Vehicles can be impounded where the DVSA have reasonable cause to suspect that a vehicle is being used illegally. You have a right to apply to a traffic commissioner for its return subject to proof that you are the lawful owner of the vehicle.
The impounding regime was brought in by the Goods Vehicles (Enforcement Powers) Regulations 2001, which were subsequently amended by further regulations in 2009.
The only person entitled to apply, (under Regulation 10 of the 2001 Regulations) for the return of an HGV (or under Regulation 11 of the 2009 Regulations for the return of a PSV), is the owner at the time of the impounding.
Since it is only the owner who is entitled to apply for the return of an impounded vehicle Traffic Commissioners are entitled to determine the issue of ownership first. As a result, you would be well-advised to obtain and retain documentary evidence to demonstrate how, when and from whom you acquired ownership of the vehicle.

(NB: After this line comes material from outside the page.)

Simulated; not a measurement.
{"formula": "Na2BaBr4", "space_group": "Cmcm", "property": "spin–orbit splittings at the band edges", "method": {"name": "r²SCAN with spin–orbit coupling", "program": "dft", "known_error": "In our tests on 11 semiconductors with no atom heavier than tellurium, r²SCAN's split-off energies were typically 5% under the measured ones (in Carrier and Wei, arXiv:cond-mat/0403409), while its gaps are usually too narrow, and its spin splittings have had only one test against measurement (Sakano et al., arXiv:1205.3005)."}, "notes": ["The bands, and so the gap, were made self-consistent with spin–orbit coupling, with no atom moved.", "The crystal has an inversion, which with time reversal keeps every level twofold, so no band's spins are split.", "Coordinates of k are in the reciprocal axes of the conventional cell.", "The remaining notes are on the crystal's structure and ground state.", "The gap of a halide in r²SCAN+rVV10 is typically 25 to 35% too narrow, by our tests."], "structure": {"cell": {"a": 4.375, "b": 13.616, "c": 14.152}, "sites": [["Na", "8f", 0, 0.3702, 0.0607], ["Ba", "4c", 0, 0.1136, 0.25], ["Br", "4a", 0, 0, 0], ["Br", "4c", 0, 0.4424, 0.25], ["Br", "8f", 0, 0.2735, 0.6174]], "relaxed_in": "r²SCAN+rVV10", "starting_structure": "a calculated one from the Alexandria database"}, "values": {"r²SCAN_gap_without_the_coupling_eV": 4.61, "r²SCAN_gap_with_the_coupling_eV": 4.5, "valence_top_at": "Γ", "conduction_bottom_at": "zone-boundary point k = (0, 1, 0)", "valence_spin_splitting_meV": 0, "valence_spin_splitting_coefficient_α_eV_Å": 0, "conduction_spin_splitting_meV": 0, "conduction_spin_splitting_coefficient_α_eV_Å": 0}, "ground_state": {"method": "r²SCAN+rVV10", "program": "dft", "energy_above_hull_meV_per_atom": 35, "magnetic_order": "none"}, "notes_on_the_results": {"notes": ["Without the coupling, neither edge is a threefold level that lies clear of the other bands, so no split-off energy is given."]}, "run_times": {"this_property": ["r²SCAN single point, 2 runs (14 atoms): 19 s (24 k-points) and 24 s (96 k-points) on 4 vCPUs (Intel Xeon).", "r²SCAN single point with band energies (14 atoms, 24 k-points, bands at 60 k-points): 12 s on 16 vCPUs (Intel Xeon).", "r²SCAN single point with band energies, 2 runs (14 atoms, 24 k-points, bands at 10 k-points): 19 to 20 s each on 4 vCPUs (Intel Xeon).", "r²SCAN+SOC single point with band energies (14 atoms, 24 k-points, with a search for the band edges over many further k-points): 9 s on 16 vCPUs (AMD EPYC).", "Together these used 11 vCPU-minutes."]}}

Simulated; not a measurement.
{"formula": "CuMgRhO4", "space_group": "Imma", "property": "magnetic ground state among collinear orders", "method": {"name": "r²SCAN+U (U = 3 eV on Cu)", "program": "dft", "known_error": "It can choose the wrong order, or give one to a crystal that really has none, and on three antiferromagnets of divalent Cu in our tests, r²SCAN with a U made the strongest coupling 1.3 to 1.9 times the measured one. Its competing phases and elements may have used any of our builds. Put on one zero, their energies agreed within 0.13 meV per atom in nine of ten, but about one magnetic run in fifty ended in another state."}, "notes": ["The moments are spins alone, and a site's is that within a sphere whose radius is about 0.4 of its atom's shortest bond. That holds only a third to three quarters of a 4d or 5d ion's spin.", "A label such as O1 counts that element's sites, in the structure's order.", "The polarisation is averaged over about 0.1 eV."], "caution": "Some of these results are doubtful; see the notes after them.", "values": {"magnetic_order": "ferrimagnetic", "kind_of_order_is_decided_in_this_method": true, "net_moment_μB_per_formula_unit": 0.0, "site_moments_μB": {"Cu": 0.64, "Rh": -0.44, "O1": 0.09, "O2": -0.13}, "spin_polarisation_at_fermi_level_percent": 100, "whole_band_gap_of_the_insulating_spin_eV": 1.68, "list_of_orders": [{"order": "the ground state's order (spins opposed in none of the Cu–Cu pairs at 2.88 Å, all of the Cu–Rh pairs at 3.05 Å and none of the Rh–Rh pairs at 5.30 Å)", "energy_meV_per_magnetic_atom": 0}, {"order": "spins opposed in none of the Cu–Cu pairs at 2.88 Å, half of the Cu–Rh pairs at 3.05 Å and all of the Rh–Rh pairs at 5.30 Å", "energy_meV_per_magnetic_atom": 8.4}, {"order": "spins opposed in all of the Cu–Cu pairs at 2.88 Å, half of the Cu–Rh pairs at 3.05 Å and none of the Rh–Rh pairs at 5.30 Å", "energy_meV_per_magnetic_atom": 11.7}]}, "structure": {"cell": {"a": 5.758, "b": 6.008, "c": 8.899}, "sites": [["Cu", "4c", 0.25, 0.25, 0.25], ["Mg", "4e", 0, 0.25, 0.6538], ["Rh", "4a", 0, 0, 0], ["O", "8h", 0, 0.031, 0.2261], ["O", "8i", 0.2236, 0.25, 0.977]], "relaxed_in": "r²SCAN+U (U = 3 eV on Cu)", "starting_structure": "a calculated one from the Alexandria database"}, "ground_state": {"method": "r²SCAN+U", "program": "dft", "energy_above_hull_meV_per_atom": 71}, "notes_on_the_results": {"notes": ["By their coarse meshes of k-points, the list's energies can be several meV off.", "Spins are parallel out to 3.00 Å, and opposed in all of the Cu–Rh pairs at 3.05 Å.", "This is the lowest state found from 12 collinear starts. The list's distances and energies, per Cu or Rh atom, are from rougher runs with fewer k-points, on the structure relaxed from parallel spins. Some spins of a parallel start turned over by themselves, so there is no relaxed parallel state to compare with. One of the rougher runs did end with its spins parallel (no moment on Rh), at +35 on the list's scale. The list leaves out further states, from +23 up.", "The electrons with a U may settle in several states, and this is the lowest that a search found in this cell.", "It is a half-metal, with its gap in the spin of the negative moments.", "The crystal comes out as a metal with its U, which suits insulators: a U favours moments, and an order of charges or orbitals that would open a gap can be missed.", "The ground state leaves out spin–orbit coupling, which is strong on Rh, and can change or remove the moments, and with them the order and any gap."]}}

The most usual argument is that an Operator was not aware that his vehicle was being used without a licence. The question of what amounts to “knowledge” has been considered extensively by the Upper Tribunal.
As a general rule the DVSA witnesses should give evidence first at a hearing, where they must establish the case for impounding the vehicle. You will then give evidence, with the burden of proof being on you to establish one of the above ground/s for the return of the vehicle. It will be for you to establish that you had no knowledge of the contravention at the time when the vehicle had been used.
Traffic commissioners are advised to find such facts as they can on the evidence and then decide whether you have discharged the burden of establishing, on balance, that you did not have actual, imputed or constructive knowledge. The vehicle, if not returned, will then be sold with the proceeds being returned to the Operator but only after the storage and any other costs have been deducted.
Those dissatisfied with a Traffic Commissioner’s decisions have the right to appeal to the Upper Tribunal and, if necessary, go even further. Subject to proof of ownership, you may be able to resolve the issue by way of a consent order (if there has been some wrongdoing), where you agree to pay the costs of the case, subject to the return of your vehicle.